> What the exercise asks
Beginning with the first line of the entries below, quote each line until you reach and include the line with "state -2 [eV]".

[Stored data entries]
Simulation summary

crystal  symmetry  theory  result
Ni6Si2B  P-62m  r2SCAN  mean Bader effective charge Q_B of Ni -0.11 e; mean Bader effective charge Q_B of Si 0.45 e; mean Bader effective charge Q_B of B -0.24 e
SnNi5Lu  Pnma  r2SCAN  mean Bader effective charge Q_B of Lu 1.65 e; mean Bader effective charge Q_B of Ni -0.37 e; mean Bader effective charge Q_B of Sn 0.19 e
AlZn4Au3Y2  P-4m2  r2SCAN  mean Bader effective charge Q_B of Y 1.79 e; mean Bader effective charge Q_B of Au -1.44 e; mean Bader effective charge Q_B of Zn -0.10 e; mean Bader effective charge Q_B of Al 1.13 e
CdZnSe2  R3m  r2SCAN+rVV10  mean Bader effective charge Q_B of Cd 0.79 e; mean Bader effective charge Q_B of Zn 0.84 e; mean Bader effective charge Q_B of Se -0.82 e
Cr2Pt9Au  P4/mmm  r2SCAN  mean Bader effective charge Q_B of Cr 1.21 e; mean Bader effective charge Q_B of Pt -0.27 e; mean Bader effective charge Q_B of Au 0.03 e
DyLa2K3Te6  C2/m  r2SCAN+rVV10  mean Bader effective charge Q_B of K 0.79 e; mean Bader effective charge Q_B of La 1.76 e; mean Bader effective charge Q_B of Dy 1.81 e; mean Bader effective charge Q_B of Te -1.29 e
CaIn3Sn  Cmcm  r2SCAN  mean Bader effective charge Q_B of Ca 1.36 e; mean Bader effective charge Q_B of In -0.17 e; mean Bader effective charge Q_B of Sn -0.86 e
Sr3As2F  C2/c  r2SCAN+rVV10  mean Bader effective charge Q_B of Sr 1.45 e; mean Bader effective charge Q_B of As -1.73 e; mean Bader effective charge Q_B of F -0.89 e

First-principles data

Formula	Space group	Case	Theory	Remark	non-radiative hole-capture barrier by Marcus theory, starting from charge state -2 [eV]
monoclinic HfO2	P21/c	interstitial B, net spin 0 μB at charge -1 and 1 μB at charge -2	r²SCAN	one charge is never the lowest (negative U); the host also self-traps holes; from an extrapolated curve; such barriers missed their lab check, and real ones can be far lower	1.45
First-principles data

TiMoS4 in P-6m2 by GFN1-xTB (tight binding) (remark: doubtful: it relaxed to a cell whose proportions differ from the given one's by over 8%) -> mean atomic volume 17.6 Å³ per atom
Li2PdP2O7 in Imma by PBE -> formation energy per atom -1.98 eV/atom
FeCoPtNi in Pm, no. 6, uniaxial [100] strain of -0.75% by PET-OMat-S (machine-learned potential) -> mean atomic volume 12.4 Å³ per atom
ordered Ba0.5Sr0.5Hf0.5Ti0.5O3 in Cm, no. 8, uniaxial [001] strain of +2% by r2SCAN -> electron effective mass 0.72 m_0
InAlNAs in Pmm2, no. 25 by PBEsol -> mass density 5.287 g/cm³, average nearest-neighbor distance 2.138 angstrom, a-axis lattice constant 3.429 angstrom, lattice parameter b 3.920 angstrom, c-axis lattice parameter 5.391 angstrom, average nearest-neighbor distance at the 4-coordinate N site 2.092 angstrom
YSc2GaN4 in C2/m, no. 12 by PBEsol -> average nearest-neighbor distance at the 6-coordinate Ga site 2.250 angstrom
rutile-type manganese(II) fluoride, under biaxial strain of +3.6% in the (001) plane, other dimensions fixed by PW91 (remark: not the ground state) -> largest atomic spin magnetic moment 4.717 Bohr magnetons, E_strained − E_unstrained 19.24 meV per atom, mean in-plane stress (negative in compression) 5.824 GPa [measured: unstrained MnF2 (rutile, P42/mnm): ordered moment = 4.98 μB (for Mn, extrapolated to 0 K)]
PbZrO3 in P4mm by LDA -> mean atomic volume 13.9 Å³ per atom [measured: PbZrO3 (Pbam): volume = 14.27 Å³/atom (100 K, diffraction)]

First-principles data

Crystal; Symmetry; Case; Theory; Remark; Surface energy σ [J m⁻²]
TiW3P4; P-6m2; (40-41) slab; r2SCAN; -; 2.34
LaRu2Al10; Cmcm; (021) surface; r2SCAN; -; 1.53
Ca2ZnGe2O7; P-42_1m; (101) slab; r2SCAN; -; 0.85
BaRhP; P2_13; (110) slab; r2SCAN; -; 0.90
L21 ScNi2Al; -; (331) slab, treated as non-magnetic; PBEsol; -; 1.87
Nb4NiSi; P4/mcc; (001) surface, no spin; r2SCAN; -; 2.68
Mg3MoN4; Pmn21; (010) surface; r²SCAN+rVV10; -; 1.37
Rb2PtAs2; Cmcm; (130) surface; r²SCAN+rVV10; may be polar; 0.46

Calculated properties

r2SCAN run on Hf₈C₄N (R3̄m), temperature: 1400, phases: crystal finished: AIMD crystal volume at 1400 K = 15.46 Å³ per atom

Calculated properties

compound & symmetry & method & result \\
\hline
cubic Ti₃TaN₄ & #221 & r²SCAN & E_form -1.73 eV per atom \\
AgCuHgSnSe4 & I-4 & r²SCAN & E_form of the lowest-energy stoichiometric antisite pair -0.04 eV \\
ZrIr & Cmcm & r²SCAN & incompressibility 200 GPa \\
(101)-oriented orthorhombic TmWC₂ surface & #62 & r²SCAN & electron work function 2.82 eV \\
(331)-oriented L21 YbAu₂In surface & - & r2SCAN+rVV10 & surface energy per unit area 1.14 J/m2 \\
tetragonal thorium dicarbide & #139 & r2SCAN+rVV10 & magnetic moment 0.00 μB per atom \\
ZrCl3 & C2/m & r2SCAN+rVV10 & maximum local magnetic moment 0.25 Bohr magnetons; volume magnetization μ0M 0.00 T \\
(0001)-oriented hexagonal MgTi₅Ga₃ surface & #193 & r²SCAN & electron work function 3.39 eV \\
DFT results

HfPtGe (space group Pnma)
functional: r2SCAN meta-GGA
volume: 17 Å³/atom

monoclinic AlNbO4, Ir replacing Nb (IrNb), 25% Ir doping
functional: MS2
net spin moment of the cell: 2 μB
largest spin moment on one atom: 1.031 μB

Cs3RbRhO4 (space group Cm)
functional: DFT (PBEsol)
net moment: 0.3 μB/atom

Y5PtTe4 (space group I4/mmm), (110) face, 11.9 Å thick layer
functional: vdW-DF-cx
work function: 3.0 eV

* BaO3Pd (C2/m): DFT (PBEsol) (remark: without LO-TO splitting) highest zone-center phonon frequency 589 cm-1
* AgCdNaO4Sn (I-4): r2SCAN meta-GGA (remark: without LO-TO splitting) highest zone-center phonon frequency 648 cm-1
According to LAK on r2SCAN geometries, an O atom (bonded to 2 In and 1 Zn at 1.97 to 2.15 Å) in amorphous InGaZnO4 with a low mass density of 5.53 g cm⁻³ (defect-free quenched configuration #1) (remark: such values missed their lab check; a learned potential made the glass) has a quadrupole coupling C_Q of ¹⁷O of 5.47 MHz.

First-principles data

SevenNet-l3i5 (machine-learned potential) run on AgBTeSe (I2₁2₁2₁, orthorhombic) (remark: doubtful: the cell and its end members may not have kept one structure) finished: mixing enthalpy with respect to I-42d AgBSe₂ and I-42d AgBTe₂ = 4.267 meV/atom
HSE06 run on ordered AgBTe₀.₅Se₁.₅ (C2, monoclinic) (remark: doubtful: the cell and its end members may not have kept one structure) finished: mixing enthalpy with respect to I-42d AgBSe₂ and I-42d AgBTe₂ = 7.814 meV/atom
SevenNet-l3i5 (machine-learned potential) run on Ag2B2Te3Se (C2) (remark: doubtful: the cell and its end members may not have kept one structure) finished: mixing enthalpy with respect to I-42d AgBSe₂ and I-42d AgBTe₂ = 7.220 meV/atom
Calculated properties

Q: What does r2SCAN+D3(BJ) give for Cd2SnSiO6 (space group R3)?
A: The volume per atom is 11.5 A^3/atom.

Q: What does DFT-LDA give for orthorhombic ordered Mg0.25Zn0.75S0.5Se0.5 (space group Amm2)?
A: The enthalpy of formation is -0.92 eV atom⁻¹.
Computed values

Compound  Space group  System  Theory  Remark  Result
HgCuSI  Pna21, orthorhombic  -  HISS  -  calculated band gap 2.24 eV
NiPt2Cs2Se4  Fmmm, orthorhombic  -  PBEsol  -  mean electron effective mass 1.29 electron masses
TiGe2  P6222  (11-20) surface, 10.6 Å film  HSE06  doubtful: it includes the strain energy of another functional's geometry  surface energy 1.54 J/m²
SnIn2CaO6  R3, rhombohedral  point defect V_In^0 (site 1 of 2), 30-atom supercell, referenced to the pure elements  PBEsol  doubtful: the cell, or its vacuum, may be too small for this result  formation energy 8.49 eV
Ni10HgAu  C2/m  -  r2SCAN  doubtful  transverse speed of sound in a polycrystal 2.615 km/s; elastic Debye temperature 381.3 K
Al2In2AsSb3  Cm, monoclinic  point defect As_Al^0 (site 2 of 4), 48-atom supercell, referenced to the pure elements  r2SCAN  -  formation energy 1.71 eV
WTa2  -  thin (110)-oriented layer, ≈9-Å-thick layer, film plane {611} in the underlying cubic frame, outermost W exchanged for Nb  r2SCAN  -  density of states within about 0.2 eV of the Fermi level 0.930 states/eV per atom
AuBa2O4  I4/mmm, tetragonal  -  LDA  -  density of states within about 0.2 eV of the Fermi level 0.120 states/eV per atom
Zr2Cu2Ga3  P21/m  neutral Ga interstitial, 28-atom cell, from the pure elements  PET-MAD-S 1.6 (machine-learned potential)  -  formation energy 1.44 eV
MoPtNi2  I4/mmm  (100) surface, 7.5 Å film  LDA  -  work function 4.89 eV
Ir6RuCr  P4/mmm, tetragonal  point defect Co_Ru, site fraction 1/4  PBEsol  doubtful  substitution energy -0.01 eV
Sc3SiN  -  thin (100)-oriented layer, with a thickness of about 9 Å, orientation given in the ordered crystal's own axes  WC  -  work function 2.38 eV
HgB2SnO6  R-3, rhombohedral  point defect V_B^0, 40-atom host supercell  evGW0@r2SCAN  doubtful  calculated widest gap near the Fermi level 2.280 eV
Al4GaAsSb4  Imm2, orthorhombic  (010) surface, thickness t = 10.7 Å  HSE06  -  calculated smallest direct gap 1.446 eV
GaPtBa2  R3m, rhombohedral  point defect V_Pt^0, 28-atom supercell, referenced to the pure elements  PBEsol  -  formation energy 2.25 eV
Ir2MnTe6  C2/m  -  PBEsol  -  longitudinal speed of sound in a polycrystal 3.792 km/s; transverse speed of sound in a polycrystal 2.256 km/s; elastic Debye temperature 260.8 K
First-principles data

We ran DFT (PBEsol) on ordered Cd$_{0.5}$Zn$_{0.5}$O [P3m1, trigonal] ((0001) biaxial strain, ε = -0.5%) and found that its cell volume per atom is 13.9 Å3/atom. We ran PET-OMAD-S (machine-learned potential) on a sheet of Bi3SbSe6 and found that its formation energy from the elements is -0.34 eV per atom. We ran DFT (PBE) on La$_{2}$Na$_{2}$O$_{3}$Se [Imm2, orthorhombic] and found that its theoretical energy band gap is 2.40 eV. We ran rev-vdW-DF2 on LiFeS2 [P-3m1] and found that its magnetic moment is 0.25 μ_B/atom. We ran HSE06@PBE on pyrite-type SnO2 [Pa-3] (at 2 GPa) and found that its theoretical min. direct gap is 2.318 eV. Experiment gives SnO2 (P42/mnm) at ambient pressure a band gap of 3.59 eV. When an ultrathin sheet of germanium telluride (biaxial in-plane strain ε = +1%) is calculated with DFT (PBEsol), the average nearest-neighbour interatomic distance is 2.694 Å, the out-of-plane distance between the outermost atoms is 3.008 Å, the shortest Te–neighbor distance in the first coordination shell is 2.694 Å and the largest Te–ligand distance in the first coordination shell is 3.156 Å. We ran DFT (PBE) on V4InC3 [P63/mmc] and found that its N(E) within ~0.4 eV of E$_{F}$ is 0.469 states/eV per atom. We ran r2SCAN+rVV10 on C$_{3}$Ge$_{3}$Si$_{4}$Sn$_{2}$ [P3m1, trigonal] and found that its N(E) within ~0.4 eV of E$_{F}$ is 0.178 states/eV per atom.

Calculated properties

1. Ba3Ni7C2 in R-3m: DFT-r2SCAN volume 15.4 Å³ per atom
2. Fe5Ga in C2/m, monoclinic: DFT-r2SCAN volume 12.0 Å³ per atom
3. ordered Sr0.75Ca0.25ClF in P4mm, tetragonal: DFT-r2SCAN volume 19.1 Å³ per atom
4. Al2VTe4 in P-3m1, trigonal: r2SCAN+rVV10 volume 29.9 Å³ per atom
5. CaCrF6 in R-3, rhombohedral: DFT-HSE06 volume 16.4 Å³ per atom [experimental value: volume = 14.54 Å³/atom (diffraction)]
6. RbO2 (rubidium superoxide) in Immm, orthorhombic: DFT-r2SCAN volume 19.6 Å³ per atom [experimental value: RbO2 (I4/mmm): volume = 21.23 Å³/atom (diffraction)]
7. LuPdGa in P-62m, hexagonal: DFT-r2SCAN volume 18.4 Å³ per atom
8. Sc3SiN2 in P63/mmc, hexagonal: DFT-r2SCAN volume 13.8 Å³ per atom
9. wurtzite lithium iodide: r2SCAN+rVV10 volume 32.1 Å³ per atom [experimental value: LiI (Fm-3m): volume = 27.00 Å³/atom (diffraction)]
10. Li2SrSiS4 in I-42m, tetragonal: DFT-r2SCAN volume 20.5 Å³ per atom
11. Sr4V4O11 in C2/c, monoclinic: DFT-HSE06 volume 12.3 Å³ per atom
12. Bi2O2(SO3) in P1, triclinic: r2SCAN+rVV10 volume 14.1 Å³ per atom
[TM] HfTiNb2Ge2 in I4mm: electronic DOS in a window of about ±0.2 eV centered on the Fermi energy = 0.516 states/eV per atom
[r2SCAN+SOC] TiRu6Al5 in Cmmm, (010)-oriented surface, 12.7 Å slab: electronic DOS in a window of about ±0.2 eV centered on the Fermi energy = 0.816 states/eV per atom
[PBEsol] TiRh5Zn2 in I4/mmm: electronic DOS in a window of about ±0.2 eV centered on the Fermi energy = 0.559 states/eV per atom, isotropic shear modulus μ (Hill approximation) = 107.2 GPa, VRH Young's modulus = 277.6 GPa, second-order elastic constant C11 = 349.2 GPa, second-order elastic constant C12 = 148.9 GPa, second-order elastic constant C13 = 188.3 GPa
[BLYP] TiRh8, film with its surfaces parallel to the (110) planes, approximately 11 Å thick, {100} in cubic notation, with ruthenium replacing the outermost rhodium: electronic DOS in a window of about ±0.2 eV centered on the Fermi energy = 1.379 states/eV per atom
[MVS] BaSbAs in P3m1, (11-20)-oriented surface, 14.4 Å slab: electronic DOS in a window of about ±0.2 eV centered on the Fermi energy = 0.430 states/eV per atom
[optB88-vdW] ScAuAg in P4/nmm: electronic DOS in a window of about ±0.2 eV centered on the Fermi energy = 0.338 states/eV per atom
[r2SCAN+D3(BJ)-ATM] Ta3Nb5 in P4/mmm: electronic DOS in a window of about ±0.2 eV centered on the Fermi energy = 1.365 states/eV per atom
[TM] Y6C2PS3 in C2/m, (010) surface, 11.3 Å film: electronic DOS in a window of about ±0.2 eV centered on the Fermi energy = 0.491 states/eV per atom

MoSSe (space group P63mc) (-0.8% uniaxial strain along [1-100]) was studied in HSE06@PBE, where its calculated smallest direct gap equals 2.242 eV.

Ba2SnO4 (space group I4/mmm) was studied in CHGNet 0.3.0 (machine-learned potential), where its volume equals 17 Å³ per atom. In the lab, Ba2SnO4 (I4/mmm) shows a volume of 16.17 Å³/atom (diffraction).

Within MACE-MPA-0+D3(BJ) (machine-learned potential), skutterudite iridium triantimonide (ε = +1.6% along [111], all other strain components zero) is found to have an energy relative to the unstrained cell of 4.037 meV/atom and a uniaxial stress, positive in tension of 3.161 GPa.

Within GGA-PBEsol, orthorhombic NbSi3C2Ge2 (space group Amm2) (at 10 GPa) is found to have a lattice constant a of 3.586 Å, a lattice constant b of 5.959 Å, a lattice constant c of 10.90 Å, a density of 4.941 g/cm³ and a mean distance to the nearest neighbour of 1.993 Å.

Within revPBE, orthorhombic SrY2CoO5 (strontium yttrium cobalt oxide) (space group Immm) (magnetic ordering: ferromagnetic) (remark: doubtful: it includes the strain energy of another functional's geometry) is found to have an energy of formation of -2.5 eV per atom.

rutile (titanium dioxide) ((001) in-plane biaxial strain of +1%) was studied in r²SCAN, where its calculated smallest direct gap equals 2.232 eV. When unstrained TiO2 (rutile, P42/mnm) is measured, the smallest direct gap is 3.2 eV.

tetragonal InH2F (space group P4/mmm) was studied in SevenNet-0 (machine-learned potential), where its volume equals 15 Å³ per atom.

Within GGA-PBE, YSc2InN4 (space group I-4m2) (+1% biaxial strain in the (001) plane) is found to have a calculated band gap of 0.8 eV.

> Reply
Simulation summary

crystal  symmetry  theory  result
Ni6Si2B  P-62m  r2SCAN  mean Bader effective charge Q_B of Ni -0.11 e; mean Bader effective charge Q_B of Si 0.45 e; mean Bader effective charge Q_B of B -0.24 e
SnNi5Lu  Pnma  r2SCAN  mean Bader effective charge Q_B of Lu 1.65 e; mean Bader effective charge Q_B of Ni -0.37 e; mean Bader effective charge Q_B of Sn 0.19 e
AlZn4Au3Y2  P-4m2  r2SCAN  mean Bader effective charge Q_B of Y 1.79 e; mean Bader effective charge Q_B of Au -1.44 e; mean Bader effective charge Q_B of Zn -0.10 e; mean Bader effective charge Q_B of Al 1.13 e
CdZnSe2  R3m  r2SCAN+rVV10  mean Bader effective charge Q_B of Cd 0.79 e; mean Bader effective charge Q_B of Zn 0.84 e; mean Bader effective charge Q_B of Se -0.82 e
Cr2Pt9Au  P4/mmm  r2SCAN  mean Bader effective charge Q_B of Cr 1.21 e; mean Bader effective charge Q_B of Pt -0.27 e; mean Bader effective charge Q_B of Au 0.03 e
DyLa2K3Te6  C2/m  r2SCAN+rVV10  mean Bader effective charge Q_B of K 0.79 e; mean Bader effective charge Q_B of La 1.76 e; mean Bader effective charge Q_B of Dy 1.81 e; mean Bader effective charge Q_B of Te -1.29 e
CaIn3Sn  Cmcm  r2SCAN  mean Bader effective charge Q_B of Ca 1.36 e; mean Bader effective charge Q_B of In -0.17 e; mean Bader effective charge Q_B of Sn -0.86 e
Sr3As2F  C2/c  r2SCAN+rVV10  mean Bader effective charge Q_B of Sr 1.45 e; mean Bader effective charge Q_B of As -1.73 e; mean Bader effective charge Q_B of F -0.89 e

First-principles data

Formula	Space group	Case	Theory	Remark	non-radiative hole-capture barrier by Marcus theory, starting from charge state -2 [eV]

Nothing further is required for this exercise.